When correcting for multiple comparisons, do you correct all p-values or only significant ones? This feels like a really basic question, but I haven't found a definitive answer.
When correcting p-values for multiple comparisons, are you supposed to only run the analysis/correction on the p-values that are significant before correction, or do you run it on all of them?
Or does it depend on whether you are running a FWER (Bonferroni, Holm, etc.) or a FDR (Benjamini-Hochberg, etc.) correction?
 A: A general bonferroni correction requires that you correct based on the total number of tests that have been run. Given that corrections for multiple comparisons should be planned for in advance of the actual analysis, the results of the tests in question have no bearing on the validity of the multiple comparisons correction method.

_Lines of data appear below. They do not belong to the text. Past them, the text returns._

Calculated properties

Formula  Symmetry  Functional  Result
Ge3SnSiC3  Cm  r2SCAN  D_calc 5.622 g/cm³; average nearest-neighbor distance ⟨dNN⟩ 2.023 Å; mean bond length at the Si site for 3-fold coordination 1.925 Å; mean bond length at the Sn site for 3-fold coordination 2.226 Å
LiBaSr3B3N6  R-3m  PET-OMAD-S (machine-learned potential)  Hill shear modulus 51.18 GPa; Young's modulus (Voigt–Reuss–Hill average) 124.9 GPa; maximum zone-centre vibrational frequency of the computational cell 1661 cm^-1; Hill-averaged Poisson ratio 0.220; longitudinal sound velocity vl (polycrystalline) 5.854 km/s; transverse elastic wave velocity in the polycrystal 3.506 km/s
First-principles data

[r2SCAN] tetragonal Sn2Ba5Sb (#140), 119Sn Mössbauer spectrum: Sn isomer shift relative to CaSnO3 or SnO2 = 1.94 mm/s, tin quadrupole splitting Δ = -1.68 mm/s, electric field gradient (EFG) V_zz at tin nuclei = 20.2 ×10²¹ V/m², tin electric field gradient (EFG) asymmetry parameter = 0.19
[r2SCAN] tetragonal Sn2Pt2Rh4B (#139), 119Sn Mössbauer spectrum: Sn isomer shift relative to CaSnO3 or SnO2 = 1.42 mm/s, tin quadrupole splitting Δ = 0.30 mm/s, electric field gradient (EFG) V_zz at tin nuclei = -3.67 ×10²¹ V/m², tin electric field gradient (EFG) asymmetry parameter = 0.00
[r2SCAN] FeSn3Se (Pm-3m), 119Sn Mössbauer spectrum: Sn isomer shift relative to CaSnO3 or SnO2 = 2.67 mm/s, tin quadrupole splitting Δ = 4.91 mm/s, electric field gradient (EFG) V_zz at tin nuclei = -59.3 ×10²¹ V/m², tin electric field gradient (EFG) asymmetry parameter = 0.00
[r2SCAN] hexagonal SnRhSm (#189), 119Sn Mössbauer spectrum: Sn isomer shift relative to CaSnO3 or SnO2 = 1.74 mm/s, tin quadrupole splitting Δ = 0.47 mm/s, electric field gradient (EFG) V_zz at tin nuclei = -5.44 ×10²¹ V/m², tin electric field gradient (EFG) asymmetry parameter = 0.47
[r²SCAN+rVV10] monoclinic SnFr2TeSe2 (#12), 119Sn Mössbauer spectrum: Sn isomer shift relative to CaSnO3 or SnO2 = 1.61 mm/s, tin quadrupole splitting Δ = 1.19 mm/s, electric field gradient (EFG) V_zz at tin nuclei = -13.1 ×10²¹ V/m², tin electric field gradient (EFG) asymmetry parameter = 0.79
[r2SCAN] Pd7SnAs2 (I4/mmm), 119Sn Mössbauer spectrum: Sn isomer shift relative to CaSnO3 or SnO2 = 1.57 mm/s, tin quadrupole splitting Δ = 0.18 mm/s, electric field gradient (EFG) V_zz at tin nuclei = -2.13 ×10²¹ V/m², tin electric field gradient (EFG) asymmetry parameter = 0.00
[r2SCAN] PtSnTe (Pca21), 119Sn Mössbauer spectrum: Sn isomer shift relative to CaSnO3 or SnO2 = 2.01 mm/s, tin quadrupole splitting Δ = -1.62 mm/s, electric field gradient (EFG) V_zz at tin nuclei = 19.5 ×10²¹ V/m², tin electric field gradient (EFG) asymmetry parameter = 0.14
[r²SCAN+rVV10] K2Ag2SnS4 (P2/c), 119Sn Mössbauer spectrum: Sn isomer shift relative to CaSnO3 or SnO2 = 1.33 mm/s, tin quadrupole splitting Δ = 0.47 mm/s, electric field gradient (EFG) V_zz at tin nuclei = -5.22 ×10²¹ V/m², tin electric field gradient (EFG) asymmetry parameter = 0.69
[r2SCAN] hexagonal Sn2Pd6Se (#189), 119Sn Mössbauer spectrum: Sn isomer shift relative to CaSnO3 or SnO2 = 1.65 mm/s, tin quadrupole splitting Δ = -1.40 mm/s, electric field gradient (EFG) V_zz at tin nuclei = 16.8 ×10²¹ V/m², tin electric field gradient (EFG) asymmetry parameter = 0.00
[r²SCAN+rVV10] monoclinic FeSn2B2O6 (#12), 119Sn Mössbauer spectrum: Sn isomer shift relative to CaSnO3 or SnO2 = 3.14 mm/s, tin quadrupole splitting Δ = 2.13 mm/s, electric field gradient (EFG) V_zz at tin nuclei = -25.5 ×10²¹ V/m², tin electric field gradient (EFG) asymmetry parameter = 0.19
[r2SCAN] trigonal Sn6InBa2 (#164), 119Sn Mössbauer spectrum: Sn isomer shift relative to CaSnO3 or SnO2 = 2.40 mm/s, tin quadrupole splitting Δ = -0.87 mm/s, electric field gradient (EFG) V_zz at tin nuclei = 10.1 ×10²¹ V/m², tin electric field gradient (EFG) asymmetry parameter = 0.50
[r²SCAN+rVV10] monoclinic BiSnGa2 (#11), 119Sn Mössbauer spectrum: Sn isomer shift relative to CaSnO3 or SnO2 = 2.60 mm/s, tin quadrupole splitting Δ = -0.35 mm/s, electric field gradient (EFG) V_zz at tin nuclei = 4.20 ×10²¹ V/m², tin electric field gradient (EFG) asymmetry parameter = 0.33
[r2SCAN] tetragonal BiSn2Ag2 (#127), 119Sn Mössbauer spectrum: Sn isomer shift relative to CaSnO3 or SnO2 = 2.86 mm/s, tin quadrupole splitting Δ = 0.68 mm/s, electric field gradient (EFG) V_zz at tin nuclei = -7.99 ×10²¹ V/m², tin electric field gradient (EFG) asymmetry parameter = 0.42
[r2SCAN] tetragonal Sn2PtPdBa (#119), 119Sn Mössbauer spectrum: Sn isomer shift relative to CaSnO3 or SnO2 = 1.90 mm/s, tin quadrupole splitting Δ = -0.90 mm/s, electric field gradient (EFG) V_zz at tin nuclei = 10.7 ×10²¹ V/m², tin electric field gradient (EFG) asymmetry parameter = 0.25
[r2SCAN] orthorhombic SnRuLa (#62), 119Sn Mössbauer spectrum: Sn isomer shift relative to CaSnO3 or SnO2 = 1.77 mm/s, tin quadrupole splitting Δ = -0.93 mm/s, electric field gradient (EFG) V_zz at tin nuclei = 9.87 ×10²¹ V/m², tin electric field gradient (EFG) asymmetry parameter = 0.92
[r2SCAN] orthorhombic SnIn3Cu4 (#25), 119Sn Mössbauer spectrum: Sn isomer shift relative to CaSnO3 or SnO2 = 2.22 mm/s, tin quadrupole splitting Δ = -0.53 mm/s, electric field gradient (EFG) V_zz at tin nuclei = 5.87 ×10²¹ V/m², tin electric field gradient (EFG) asymmetry parameter = 0.74
[r2SCAN] monoclinic SnIn3 (#12), 119Sn Mössbauer spectrum: Sn isomer shift relative to CaSnO3 or SnO2 = 2.87 mm/s, tin quadrupole splitting Δ = -0.25 mm/s, electric field gradient (EFG) V_zz at tin nuclei = 3.05 ×10²¹ V/m², tin electric field gradient (EFG) asymmetry parameter = 0.22
[r2SCAN] InGa3Sn2 (Cmcm), 119Sn Mössbauer spectrum: Sn isomer shift relative to CaSnO3 or SnO2 = 2.57 mm/s, tin quadrupole splitting Δ = -0.27 mm/s, electric field gradient (EFG) V_zz at tin nuclei = 3.25 ×10²¹ V/m², tin electric field gradient (EFG) asymmetry parameter = 0.32
[r²SCAN+rVV10] monoclinic SnHfK2Te4 (#10), 119Sn Mössbauer spectrum: Sn isomer shift relative to CaSnO3 or SnO2 = 3.56 mm/s, tin quadrupole splitting Δ = -0.17 mm/s, electric field gradient (EFG) V_zz at tin nuclei = 2.09 ×10²¹ V/m², tin electric field gradient (EFG) asymmetry parameter = 0.21
[r2SCAN] tetragonal Sn2PtBaGe (#107), 119Sn Mössbauer spectrum: Sn isomer shift relative to CaSnO3 or SnO2 = 2.18 mm/s, tin quadrupole splitting Δ = -1.62 mm/s, electric field gradient (EFG) V_zz at tin nuclei = 19.4 ×10²¹ V/m², tin electric field gradient (EFG) asymmetry parameter = 0.23
[r²SCAN+rVV10] monoclinic SnBa3P3 (#14), 119Sn Mössbauer spectrum: Sn isomer shift relative to CaSnO3 or SnO2 = 1.68 mm/s, tin quadrupole splitting Δ = 0.38 mm/s, electric field gradient (EFG) V_zz at tin nuclei = -4.45 ×10²¹ V/m², tin electric field gradient (EFG) asymmetry parameter = 0.33
[r²SCAN+rVV10] monoclinic Bi2Sn (#12), 119Sn Mössbauer spectrum: Sn isomer shift relative to CaSnO3 or SnO2 = 2.52 mm/s, tin quadrupole splitting Δ = -0.26 mm/s, electric field gradient (EFG) V_zz at tin nuclei = 3.15 ×10²¹ V/m², tin electric field gradient (EFG) asymmetry parameter = 0.25
[r2SCAN] hexagonal SnZnHf4N2 (#187), 119Sn Mössbauer spectrum: Sn isomer shift relative to CaSnO3 or SnO2 = 1.96 mm/s, tin quadrupole splitting Δ = 1.97 mm/s, electric field gradient (EFG) V_zz at tin nuclei = -23.8 ×10²¹ V/m², tin electric field gradient (EFG) asymmetry parameter = 0.00
[r2SCAN] rhombohedral SnRb2Te3O12 (#166), 119Sn Mössbauer spectrum: Sn isomer shift relative to CaSnO3 or SnO2 = -0.07 mm/s, tin quadrupole splitting Δ = 0.11 mm/s, electric field gradient (EFG) V_zz at tin nuclei = -1.36 ×10²¹ V/m², tin electric field gradient (EFG) asymmetry parameter = 0.00
[r2SCAN] monoclinic SnPtCa2 (#11), 119Sn Mössbauer spectrum: Sn isomer shift relative to CaSnO3 or SnO2 = 1.82 mm/s, tin quadrupole splitting Δ = -0.40 mm/s, electric field gradient (EFG) V_zz at tin nuclei = 4.83 ×10²¹ V/m², tin electric field gradient (EFG) asymmetry parameter = 0.20
[r2SCAN] tetragonal Sn2Ti6O (#139), 119Sn Mössbauer spectrum: Sn isomer shift relative to CaSnO3 or SnO2 = 1.48 mm/s, tin quadrupole splitting Δ = -0.09 mm/s, electric field gradient (EFG) V_zz at tin nuclei = 1.10 ×10²¹ V/m², tin electric field gradient (EFG) asymmetry parameter = 0.00
[r2SCAN] orthorhombic SnAlZnSc (#47), 119Sn Mössbauer spectrum: Sn isomer shift relative to CaSnO3 or SnO2 = 1.82 mm/s, tin quadrupole splitting Δ = -1.29 mm/s, electric field gradient (EFG) V_zz at tin nuclei = 15.5 ×10²¹ V/m², tin electric field gradient (EFG) asymmetry parameter = 0.02
[r2SCAN] MgAg7In2Sn2 (I4/mmm), 119Sn Mössbauer spectrum: Sn isomer shift relative to CaSnO3 or SnO2 = 2.65 mm/s, tin quadrupole splitting Δ = 0.64 mm/s, electric field gradient (EFG) V_zz at tin nuclei = -7.71 ×10²¹ V/m², tin electric field gradient (EFG) asymmetry parameter = 0.02
[r2SCAN] hexagonal Sn3InLa5 (#193), 119Sn Mössbauer spectrum: Sn isomer shift relative to CaSnO3 or SnO2 = 1.93 mm/s, tin quadrupole splitting Δ = 0.61 mm/s, electric field gradient (EFG) V_zz at tin nuclei = -7.38 ×10²¹ V/m², tin electric field gradient (EFG) asymmetry parameter = 0.00
[r2SCAN] orthorhombic SnGaYLa (#38), 119Sn Mössbauer spectrum: Sn isomer shift relative to CaSnO3 or SnO2 = 1.80 mm/s, tin quadrupole splitting Δ = 0.78 mm/s, electric field gradient (EFG) V_zz at tin nuclei = 8.25 ×10²¹ V/m², tin electric field gradient (EFG) asymmetry parameter = 0.97
[r²SCAN+rVV10] hexagonal Ta3SnTe6 (#193), 119Sn Mössbauer spectrum: Sn isomer shift relative to CaSnO3 or SnO2 = 3.59 mm/s, tin quadrupole splitting Δ = -0.30 mm/s, electric field gradient (EFG) V_zz at tin nuclei = 3.64 ×10²¹ V/m², tin electric field gradient (EFG) asymmetry parameter = 0.00
[r2SCAN] tetragonal Sn2Ta5Si (#140), 119Sn Mössbauer spectrum: Sn isomer shift relative to CaSnO3 or SnO2 = 1.45 mm/s, tin quadrupole splitting Δ = -1.16 mm/s, electric field gradient (EFG) V_zz at tin nuclei = 13.7 ×10²¹ V/m², tin electric field gradient (EFG) asymmetry parameter = 0.34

Consider the case where you run 100 random tests, and you find that only one of them gives you significant results. If you only 'corrected' for that one test, then that one test remains significant even though you ran 100 tests, clearly this wouldn't make sense.
There are of course other ways to correct for random comparisons, especially if the tests are related in some form. However, all of the methods that I know of are independent of the actual result of the tests.
A: I have often interpretted a 0.06 $p$-value as "borderline" significant, especially in small sample size studies. If you are presenting multiple $p$-values for an analysis, I would strongly advocate presenting all $p$-values on the same scale. 
That means either corrected or not, but not a mixture thereof. This is misleading the reader and begs the question why one would even present $p$-values at all.
If you use a FDR approach, the raw $p$-values must be presented. In permutation testing or bonferroni you may either transform all the $p$-values onto a non-uniform scale with a family wise error rate of $\alpha$ or present the untransformed $p$-values and annotate which ones are actually significant at the $\alpha$ level, (so a 0.02 finding may not be significant in the family wise test).
A: Mensen's commment is incorrect. Whether controlling FWER or merely FDR, your corrections must account for ALL tests conducted. If you only input the p-values that are < .05, an FDR-controlling procedure will invariably find all of them significant at the .05 level (making FDR control pointless).